I started reading Infinite Jest in March. Because it’s gigantic, I decided that I would only read it on weekends, with the idea that a couple of hours of dedicated reading time would be better than trying to read it in 15-minute increments on the train to and from work. There were some weekends where I was good about it and others that I was just too busy. Even on weekends when I sat down for an hour with it, though, I would only manage 20-30 pages at a time. By September, I’d made it to page 470–less than halfway. And then, I just…stopped. I liked reading it, mostly, but I wondered if the payoff was really worth all the time. I’m still on the fence about whether I should finish or not.
I read books I hated (The Nightingale, Lovers at the Chameleon Club Paris 1932–both for my book club) but mostly I read books that I was just totally lukewarm about, books I ended up abandoning. It feels like I read more books I resented reading than books I enjoyed reading this year. Out of the 48 books Goodreads said I read this year, I didn’t finish 9, and actively disliked 7. I didn’t love the books I wanted to love (The Sellout, Pond, We Have Always Lived in the Castle, Sweetbitter).
There were books I loved, though–mostly surprises, which in a way, is even better than loving a book you expect. I read a series of books I knew nothing about that I ended up loving: Goodnight Beautiful Women, Here Comes the Sun, and Black Wings Has My Angel were standouts. Here are my top 5 favorites of 2016:
Euphoria is a lovely story of curiosity and love and bravery–a quick but beautiful book.
Perhaps unsurprisingly, I loved the last Neopolitan novel–the ending was wrenching but shocking and satisfying.
Spinster was my favorite of the “single ladies” genre (I also read All the Single Ladies, Lonely City, and Future Sex...there was a theme) that I indulged in this year–it gave me hope and inspiration in ways I desperately needed.
And last but not least, Michael Chabon’s latest, Moonglow, really got me out of my reading rut and reminded me what a pleasure it is to just get lost in a beautifully told story.
So in 2017, I hope to seek out books that enthrall me and keep me guessing, wanting to turn the page rather than put the book down forever.
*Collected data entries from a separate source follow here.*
Simulation summary

crystal	space group	case	observed	method	result
monoclinic MgGeN2	P21/c	+1% biaxial strain in the (010) plane	unstrained MgGeN2 (Pna21): density 4.41 g/cm³ (X-ray density, X-ray powder diffraction)	GGA-PBEsol	lattice constant a 5.594 Å; lattice constant b 6.454 Å; lattice constant c 5.597 Å; density 4.110 g/cm³; mean distance to the nearest neighbour 1.920 Å; shortest distance from N to its first shell of neighbours 1.883 Å
ZrTiO4	P21/m	-	ZrTiO4 (orthorhombic, Pbcn): density 5.15 g/cm³ (theoretical density from unit cell)	GGA-PBEsol	lattice constant a 6.173 Å; lattice constant b 3.621 Å; lattice constant c 6.687 Å; density 4.951 g/cm³; mean distance to the nearest neighbour 1.903 Å; β of the conventional cell 114.3 °
hexagonal ordered GaTe0.5S0.5	P-6m2	-	-	PBE+D3(BJ)	lattice constant a 3.849 Å; lattice constant c 16.00 Å; density 4.837 g/cm³; mean distance to the nearest neighbour 2.472 Å; shortest distance from S to its first shell of neighbours 2.421 Å; longest distance from S to its first shell of neighbours 2.421 Å
trigonal ordered In0.5Ga0.5N	P3m1	-	-	GGA-PBEsol	lattice constant a 3.354 Å; lattice constant c 5.500 Å; density 6.587 g/cm³; mean distance to the nearest neighbour 1.993 Å; shortest distance from Ga to its first shell of neighbours 1.923 Å; longest distance from Ga to its first shell of neighbours 2.024 Å
orthorhombic ordered CoSi0.5Ge0.5	Pmc21	-0.8% uniaxial strain along [100]	-	GGA-PBE	lattice constant a 3.021 Å; lattice constant b 6.098 Å; lattice constant c 5.386 Å; density 7.316 g/cm³; mean distance to the nearest neighbour 2.310 Å; shortest distance from Ge to its first shell of neighbours 2.334 Å
GaAl2N3	Cm	Cm order with 44% unlike pairs	-	GGA-PBEsol	lattice constant a 11.48 Å; lattice constant b 3.135 Å; lattice constant c 7.421 Å; density 4.260 g/cm³; mean distance to the nearest neighbour 1.901 Å; β of the conventional cell 104.8 °
orthorhombic CoRuMo2Si2	Pmmm	-1.2% biaxial strain in the (001) plane	-	GGA-PBE	lattice constant a 3.796 Å; lattice constant b 4.071 Å; lattice constant c 5.931 Å; density 7.393 g/cm³; mean distance to the nearest neighbour 2.418 Å; shortest distance from Si to its first shell of neighbours 2.376 Å
rhombohedral SnCo4P10	R3m	-	-	GGA-PBE	lattice constant a 6.969 Å; lattice constant c 17.45 Å
monoclinic Bi2In2Ni3	C2/m	+1.5% biaxial strain in the (100) plane	-	r2SCAN meta-GGA	lattice constant a 12.66 Å; lattice constant b 4.195 Å; lattice constant c 5.552 Å; density 9.851 g/cm³; mean distance to the nearest neighbour 2.622 Å; shortest distance from Bi to its first shell of neighbours 2.630 Å
rhombohedral Al7Ga6Co13	R-3	-	-	GGA-PBE	lattice constant a 14.85 Å; lattice constant c 4.986 Å
orthorhombic In8CuAg3	C222	-4.5% biaxial strain in the (001) plane	-	r2SCAN meta-GGA	lattice constant a 5.285 Å; lattice constant b 9.249 Å; lattice constant c 10.04 Å; density 8.833 g/cm³; mean distance to the nearest neighbour 2.796 Å; shortest distance from In to its first shell of neighbours 2.821 Å
trigonal ordered Sn0.25Si1.25Ge0.5C	P3m1	-	-	GGA-PBEsol	lattice constant a 3.348 Å; lattice constant c 17.60 Å; density 4.399 g/cm³; mean distance to the nearest neighbour 2.030 Å
orthorhombic WTaO4	Cmmm	-	-	GGA-PBE	lattice constant a 7.054 Å; lattice constant b 7.098 Å; lattice constant c 2.789 Å; density 10.20 g/cm³; mean distance to the nearest neighbour 2.011 Å; shortest distance from Ta to its first shell of neighbours 2.033 Å
orthorhombic ordered Hf0.5Ti0.5O2	Pmmn	at 8 GPa	Hf0.5Ti0.5O2 (Pbcn) at ambient pressure: density 7.21 g/cm³	GGA-PBEsol	lattice constant a 3.420 Å; lattice constant b 3.450 Å; lattice constant c 10.02 Å; density 8.157 g/cm³; mean distance to the nearest neighbour 1.970 Å; shortest distance from O to its first shell of neighbours 1.933 Å
rhombohedral Mo2Si5C7	R3m	+1% biaxial strain in the (0001) plane	-	GGA-PBEsol	lattice constant a 3.122 Å; lattice constant c 55.37 Å; density 4.437 g/cm³; mean distance to the nearest neighbour 1.918 Å; shortest distance from Si to its first shell of neighbours 1.889 Å; longest distance from Si to its first shell of neighbours 1.915 Å
trigonal Al2CuAg	P3m1	-	-	GGA-PBEsol	lattice constant a 2.852 Å; lattice constant c 8.505 Å; density 6.246 g/cm³; mean distance to the nearest neighbour 2.625 Å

I will do less of reading because I feel like I should–I admit that the well-intentioned but abandoned Bookshelf Project of 2016 added a sense of dread and obligation I didn’t need to my reading life this year–and more of picking up books because I genuinely want to. I know this isn’t necessarily a recipe for a 100% 5-star 2017 (there were plenty of books I picked up eagerly in 2016 that didn’t fulfill my expectations), but it’s a start.
It remains to be seen whether this will include Infinite Jest. Tune in next year to find out.
Happy New Year, wherever you are–may you find peace and wonder in the stories you read and live in the coming year.